By Emma Illick-Frank/ WLVR
Freezing winter weather can make it challenging to grow salad greens in the Lehigh Valley.
Bowery Farming Inc., a New York-based startup, is opening an indoor facility in Bethlehem next month where it will be able to grow year-round inside a newly-retrofitted warehouse that once was a part of Bethlehem Steel.
Instead of planting in the ground––or even in soil–– Bowery grows lettuce and herbs hydroponically and uses LED lights to mimic the spectrum of the sun.
“If you can visualize it, you have the roots of the plants sitting in the nutrient dense water, stacked on top of each other from floor to ceiling,” said Bowery’s Chief Commercial Officer Katie Seawell.
As a result, the farm expands upward, not outward. This method of growing is called ‘vertical agriculture.’
Seawell said Bowery relies on artificial intelligence to optimize the growing process. Every step is closely monitored by the high-tech operating system.
“It includes sensors, data, automation and technology to control the intensity of light, the airflow, the nutrient mix,” she said. “Think of it as the brains of the operation.”

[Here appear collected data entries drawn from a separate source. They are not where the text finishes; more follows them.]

When rhombohedral KLiNb$_{2}$O$_{6}$ [R3] is calculated with HSE06@PBE, the computed bandgap is 4.57 eV.
We ran DFT (LDA) on Ru7Co [Amm2] (+0.5% uniaxial strain along [001]) and found that its computed bandgap is 0.00 eV.
We ran DFT-PBE on hexagonal KLaF$_{4}$ [P$\bar{6}$m2] and found that its computed bandgap is 4.60 eV.
We ran DFT-PBEsol on rhombohedral AgBiSe$_{2}$ [R$\bar{3}$m] and found that its computed bandgap is 0.86 eV. Experimentally, AgBiSe2 (P-3m1) has a band gap of 0.6 eV (at an unstated temperature).
We ran GW (G0W0 from PBEsol) on beta-NaS [P63/mmc] (+3% biaxial strain in the (0001) plane) and found that its computed bandgap is 2.95 eV.
When SnSi3O8 [Cmmm] is calculated with GLLB-SC, the computed bandgap is 5.65 eV.
When rhombohedral AgLi$_{6}$BiO$_{6}$ [R$\bar{3}$m] is calculated with PBE0@PBE, the computed bandgap is 2.66 eV.
When cubic Mg$_{2}$Pb [Fm$\bar{3}$m] (at p = 4.5 GPa) is calculated with DFT-PBE, the computed bandgap is 0.00 eV.
When triclinic Li$_{3}$AlAs$_{2}$Mo$_{2}$O$_{14}$ [P$\bar{1}$] (uniaxial strain ∥ [001]: +1.2%) is calculated with PBE0@PBE, the computed bandgap is 5.46 eV.
When GeBi4Te7 [P-3m1] is calculated with LAK, the computed bandgap is 0.68 eV. In experiments on it, the band gap is 0.21 eV (electrical resistivity).
We ran DFT-HSE06 on anatase TiO$_{2}$ ((001)-plane biaxial strain: +3%, cell clamped out of plane) and found that its computed bandgap is 3.48 eV. In the lab, unstrained TiO2 (anatase, I41/amd) shows a band gap of 3.18 eV.
When trigonal Cd$_{2}$AsCl [P3m1] is calculated with PBE0, the computed bandgap is 0.00 eV.
When AlBN2 [Pmmn] (at 2 GPa) is calculated with PBE0@PBE, the computed bandgap is 5.32 eV.
We ran DFT (LDA) on trigonal Ga$_{3}$PAs$_{2}$ [P3m1] and found that its computed bandgap is 0.63 eV.
We ran TPSS on orthorhombic Mg$_{2}$CdPb [Pmm2] (biaxial ε$_{∥}$ = -3%, (100) plane) and found that its computed bandgap is 0.00 eV.
We ran DFT-HSE06 on trigonal Ge$_{4}$S$_{7}$Se [P3m1] ((0001)-plane biaxial strain: +3%, cell clamped out of plane) and found that its computed bandgap is 0.74 eV.
When B2 OsSi is calculated with DFT-PBE, the computed bandgap is 0.00 eV. In experiments on OsSi (cubic, P213), the band gap is 0.34 eV.
When tetragonal MgZnO$_{2}$ [P$\bar{4}$m2] (biaxial ε$_{∥}$ = -2%, (001) plane) is calculated with DFT-PBEsol, the computed bandgap is 2.02 eV. As measured, Mg0.5Zn0.5O (alloy) has a band gap of 4.5 eV (film).
When tetragonal SnGeO$_{2}$ [P4/nmm] (biaxial ε$_{∥}$ = +1.6%, (001) plane) is calculated with HSE06@PBE, the computed bandgap is 1.74 eV.
We ran revPBE on rock-salt CdTe [Fm-3m] (-3% biaxial strain in the (001) plane) and found that its computed bandgap is 0.00 eV. In experiments on unstrained CdTe (F-43m), the band gap is 1.49 eV (300 K).
When orthorhombic SnZn$_{4}$O$_{5}$ [Imm2] is calculated with DFT-PBEsol, the computed bandgap is 0.00 eV.
When Zr3Si3N8 [R-3m] is calculated with HSE06@PBE, the computed bandgap is 2.36 eV.
We ran DFT-PBEsol on Sn2SSe [Pmmn] and found that its computed bandgap is 0.00 eV.
We ran PBE0 on cubic K$_{2}$CuBiBr$_{6}$ [Fm$\bar{3}$m] and found that its computed bandgap is 2.47 eV.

Critics of indoor farming say the electricity needed to power these systems––like LED grow-lights––can be wasteful.
But Seawell says the Bethlehem farm will source its electricity from renewable energy, and that other environmental impacts like water use are lower for indoor farms.
Vertical farms can grow anywhere: the middle of a city, an old factory, and even on brownfields––contaminated industrial land.
The Bethlehem farm is all three.
With demand for food rising and farmland growing scarcer, some experts consider indoor, vertical agriculture as key to future food security.